We know every 3-cycle in $S_n$ is in $A_n$, because $(a\,b\,c)=(a\,c)(a\,b)$, and by definition $A_n$ consists of everything that can be written as a product of an even number of transpositions.

Thus, in particular, every product of $k$ 3-cycles is a product of $2k$ transpositions and therefore in $A_n$. So whatever the 3-cycles generate must be a subgroup of $A_n$ too.


I don't think that both resolutions given are complete.

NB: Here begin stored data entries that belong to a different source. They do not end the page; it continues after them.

Estimates, from a fitted model

Thanks — so KPd₂Br₅ has an ML-estimated highest optical phonon frequency of 263 cm-1, right?
yeah Pr₀.₅Mn₁.₅O₃ has an ML-estimated highest optical phonon frequency of 699 cm⁻¹
For the model, rhombohedral PrOF gets an ML-estimated highest phonon frequency of 470 cm-1.
Working with Mg₅Zn₄Sn₂Se₁₃? Remember its ML-estimated maximum zone-centre phonon frequency is 322 cm⁻¹.
Hi all, just a reminder that the ML-estimated highest Γ-point phonon frequency of Gd₂MnSrO₆ is 710 cm⁻¹.
Likewise, Co(SCl₃)₂ possesses an ML-estimated highest phonon frequency of 513 cm-1.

Values estimated by a neural network for possibly hypothetical materials.

- amorphous silicon yttrium strontium oxide (Y/(Si+Y+Sr) = 0.25, Sr/(Si+Y+Sr) = 0.18): an ML model of a learned potential specific mass 3.5 g cm⁻³
- Ru2CrSi [Fm-3m], chromium vacancy defect, at the chemical potential limit most favorable to the defect: ML-r2SCAN+rVV10 with HSE06 band edges (remark: further charges may be stable) defect formation energy at mid-gap 1.3 eV
- (201) CaMgGa2Co2O8 surface [P2_1], from the bulk band edges: ML-DFT (r2SCAN) VBM depth below vacuum 6.0 eV
- Cu2CoIrO5 [C2/m]: ML-r2SCAN+U (remark: without LO-TO splitting) top zone-centre optical mode 679 cm⁻¹
- AlAs0.1875P0.8125/GaAs0.4375P0.5625 on GaP(110): ML-HSE06 + SOC (remark: this method failed a lab check) valence-band offset (AlAs0.1875P0.8125 minus GaAs0.4375P0.5625) -0.8 eV
- Ti2CrNi [P4/mmm]: ML-DFT (r2SCAN) plasma frequency ωp 4.4 eV
- BaIn2Ge6As2 [R-3m]: ML-DFT (r2SCAN) shear modulus 39 GPa
- Fm-3m Li3Sb(110) on Ama2 Sr2SnS4(100), fit 2: ML-r2SCAN+rVV10 with HSE06 band edges valence-band offset (Li3Sb minus Sr2SnS4) 2.8 eV
- Lu2W2O7 [Pmna]: ML-HSE06, on the structure from r2SCAN+U ion-clamped dielectric constant 5.8
- MnRu5Al6 [Cmmm]: ML-DFT (r2SCAN) plasma frequency ωp 4.2 eV
- Ba5P8 [C2/m]: ML-DFT (r2SCAN) shear modulus 25 GPa
- Ce3PdAl3Si2 [P-62m]: ML-DFT (PBEsol) ρ(300 K) 95 micro-ohm cm
- BaSr2In6O12 [P1]: ML-r2SCANh ion-clamped dielectric constant 4.0
- (10-12) Sc2HfN3 surface [P-3m1]: an ML model of the study of adsorption in HSE06+D4 (starting from r2SCAN's structures) hydrogen adsorption energy E_ads at the HSE06-D4 level -0.3 eV
- MgTaO3 [I-4m2]: ML-DFT (r2SCAN) B0 186 GPa
- Tl3ScSb2S6 [C2/m]: ML-r2SCAN and r2SCAN+rVV10 ion-clamped dielectric constant 12
- a-Si0.097C0.903:H (38 at.% H, 1.590 g/cm3): ML-r2SCAN+rVV10 (remark: a learned potential made the glass) Young's modulus 64 GPa
- Ba28Ca10Ga4Fe7 [C2/c]: ML-DFT (r2SCAN) plasma frequency ωp 0.9 eV
- Cd2SeTe (001) with a TaV2 overlayer: ML-DFT (r2SCAN) interface energy per unit area 0.3 J m⁻²
- a-Pd–Si–N (20 at.% Pd, 72 at.% Si and 8 at.% N): ML-DFT (r2SCAN) (remark: a learned potential made the glass; the modulus is about 15% above a fully relaxed glass's) Young's modulus 99 GPa
- (20-1) Pd5AgZn3In surface [C2/m]: ML-DFT (r2SCAN) γ_surf 1.3 J m⁻²
- cubic YMg (100) contact to orthorhombic RuSb2 (110), coincidence cell 2: ML-r2SCAN+rVV10 with HSE06 band edges (remark: this method failed a lab check) φBn 0.0 eV
- amorphous Bi55Nb28Al17 oxide: ML-r2SCAN+rVV10 (remark: a learned potential made the glass) Young's modulus 61 GPa
- junction between Si1−xGex (x = 0.90625) and AlxGa1−xAs (x = 0.9375) (substrate: AlAs0.9375P0.0625(110)): ML-HSE06 + SOC (remark: this method failed a lab check) valence-band offset (Si0.09375Ge0.90625 minus Al0.9375Ga0.0625As) 1.2 eV
- Sr12Cd2ZrSb8Te4 [P2]: ML-HSEsol estimated E_gap 1.2 eV
- amorphous silicon tantalum hafnium oxide (Ta/(Si+Ta+Hf) = 0.37, Hf/(Si+Ta+Hf) = 0.17): ML-r2SCAN+rVV10 (remark: a learned potential made the glass) gravimetric density 5.3 g cm⁻³
- C14H10Cl4 [P21]: ML-r2SCAN+rVV10 hole effective mass 6 m0
- (100) SrCo(SeO3)2 surface [C2/c], from the bulk band edges: ML-DFT (r2SCAN) VBM depth below vacuum 6.1 eV
- (110) La4N2Te3 surface [Pnma], from the bulk band edges: ML-hybrid DFT (HSE06) VBM depth below vacuum 4.8 eV
- amorphous Pr0.9Ta0.1O0.97N0.42 on 4H-SiC: ML-r2SCAN with hybrid band edges (remark: a learned potential made the glass; this method failed a lab check; 4f levels left out) conduction band offset (CBO, Pr0.9Ta0.1O0.97N0.42 minus 4H-SiC) -0.3 eV
- a-Zr–Co–P (47 at.% Zr, 37 at.% Co and 16 at.% P): ML-DFT (r2SCAN) (remark: a learned potential made the glass) gravimetric density 7.1 g cm⁻³
- monolayer GaS on TaN(100): ML-r2SCAN+rVV10 unrelaxed interfacial cleavage energy 2.1 J m⁻²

Let $\sigma_1,\cdots, \sigma_s$ be the 3-cycles from $S_n$. From the given answers, it was shown that $\langle \sigma_1,\cdots, \sigma_s\rangle \subseteq A_n.$ It remains, then, to show that $A_n \subseteq \langle \sigma_1,\cdots, \sigma_s\rangle. $

Let $\alpha \in A_n$. We know that $\alpha$ can be written as a product of transpositions, and by the parity of $\alpha$ it must be the product of an even number of transpositions. Now note that the product of two transpositions is always a product of 3-cycles: indeed, if $\tau_1 = (a_1,a_2), \tau_2 = (b_1,b_2)$ are disjoint, then $\tau_1\tau_2 = (a_1b_1a_2)(b_1b_2a_1);$ and if they have an element in common, say $a_2=b_1$, then $\tau_1\tau_2 = (b_1b_2a_1).$ Now, we've shown that $\alpha$ has an even number of transpositions and since the product of two transposition is a 3-cycle, $\alpha$ is then a product of 3-cycles. Hence, $A_n\subseteq \langle \sigma_1,\cdots, \sigma_s\rangle$


Every 3-cycle is an even permutation, and any product of even permutations is an even purmtation. So, any product of 3-cycles is in $A_n$, which is the subgroup of all even permutations.